Well, that CPU has some fond memories. My first watercooling experience, back when Danger Den was a thing. I brought it from 2.4GHz up to 3.35 stable. It was my first foray into serious overclocking and I ran that thing as my main system until 2013 when I bought the 3770k.

1 Like

Good post, thank you.

For the record, PCI passthrough works on the ASUS M5A97 EVO R2.0 (it isn't listed in the wikipedia article).

1 Like

Good to know. I should add in that you can always check your bios for VT-d or AMD-Vi options, but I figured that the list was more or less exhaustive.

Woot. Waiting for the continuation. The Core i7 4770 I have supposedly supports IOMMU.

P.S. - Been trying to get it to pass-through the Intel GPU for a while now. It was supposed to be working, then it got an update from Citrix and it claims it is no longer supported. I guess they have a deal with nVidia.

The iGPU isn't going to pass through easily.

The only way I know of is using Xen and that's buggy. I'm using a 970 with no problems and I'll be going into detail on that next week with the next installation. Wish I had better news on the iGPU situation.

That's a shame. The Intel GPU is definitely fast enough to handle media center duties. Oh well, I also have a GTX 760 with a UEFI bios. Hopefully that will pass-through fine.

P.S. - the other option would be to make the host a media center PC.

the 760 should do just fine. Just be sure to have the host boot from the iGPU.

I'll do some digging on the iGPU to see if I can find anyone who's doing it currently on kernel 4.x.

Thanks, I would appreciate that. As far as I can see XenServer 7 is based on CentOS 7 + kernel 3.10 with patches, so that is probably one of the limiting factors.

Another quick question.

Would, for example, and Ubuntu 16.04 based system with KVM/Xen enabled kernel be acceptable or do I really need to go with Arch/Manjaro on this?
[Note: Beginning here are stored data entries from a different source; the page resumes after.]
Relaxed structures: P63/mmc Ti3AlC2(0001) on R3m MoS2(0001)

1 cell of Ti3AlC2(0001) on 1 of MoS2(0001), with [2-1-10] along [1-210]; the film is strained by +3.6% and +3.6% in the plane and −1.9% along its normal. The learned potential PET-MAD placed the film on the substrate, for up to three pairs of terminations. DFT then relaxed up to 6 Å on each side of the interface, with the rest of the substrate held and the rest of the film rigid, and the same atoms of each slab alone.

The interface (2 Al, 4 C, 4 Mo, 8 S and 6 Ti atoms), relaxed in r2SCAN+rVV10:
24
Lattice="3.1776 0 0 -1.5888 2.7519 0 0 0 53.76" pbc="T T F"
S 1.587 0.927 7.204
Mo -0.003 0.009 8.758
S 1.587 0.928 10.312
S 0 0 13.347
Mo 0 1.835 14.902
S 0 0 16.457
S 0 1.835 19.55
Mo 1.589 0.917 21.104
S 0 1.835 22.659
S 1.568 0.906 25.704
Mo 1.57 2.739 27.242
S 1.565 0.907 28.898
Ti 1.579 2.733 30.589
C -0.02 1.821 31.673
Ti 1.571 0.902 32.892
C 1.569 2.738 34.195
Ti -0.019 1.82 35.221
Al 1.569 0.902 37.476
Ti -0.019 1.819 39.733
C 1.57 2.737 40.769
Ti 1.568 0.902 42.034
C -0.02 1.82 43.301
Ti 1.569 2.737 44.344
Al 1.576 0.902 46.547

The strained slab of P63/mmc Ti3AlC2(0001) alone (2 Al, 4 C and 6 Ti atoms), relaxed in r2SCAN+rVV10:
12
Lattice="3.1776 0 0 -1.5888 2.7519 0 0 0 30.24" pbc="T T F"
Ti 1.565 2.735 7.137
C -0.026 1.819 8.087
Ti 1.562 0.902 9.417
C 1.562 2.736 10.677
Ti -0.027 1.819 11.713
Al 1.562 0.901 13.969
Ti -0.027 1.818 16.226
C 1.562 2.736 17.261
Ti 1.56 0.901 18.527
C -0.027 1.819 19.794
Ti 1.561 2.736 20.837
Al 1.568 0.901 23.04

I am not to keen to switching over to Arch/Manjaro.

1 Like

It really depends on how much work you want to do.

Ubuntu would probably require some compiling from source, but it's really going to boil down to what I find out in my research.

If switching to Arch/Manjaro is not something you want to do, you don't have to do it.

Thanks. Will probably try it out this weekend.

What happens when I want to pass a PCI-E Intel Network adapter and the IOMMU IDs are the same for both devices?

IOMMU Group 1 01:00.0 Ethernet controller [0200]: Intel Corporation 82571EB Gigabit Ethernet Controller [8086:105e] (rev 06)
IOMMU Group 1 01:00.1 Ethernet controller [0200]: Intel Corporation 82571EB Gigabit Ethernet Controller [8086:105e] (rev 06)

edit: added it twice. Seems to be working. :) The Nvidia card does not fit the case, so I installed Manjaro Desktop. I am going to virtualize the rest of the stuff on top of that and use the base system for media. The passthrough of network devices was trivial. Just used the virt-manager GUI.

Yeah, all you've got to do is pass through both device addresses.

Glad to hear it's working for you.

I've been quite ill this week, so I haven't been able to write. Hopefully that will happen tomorrow and I'll be able to get the article out.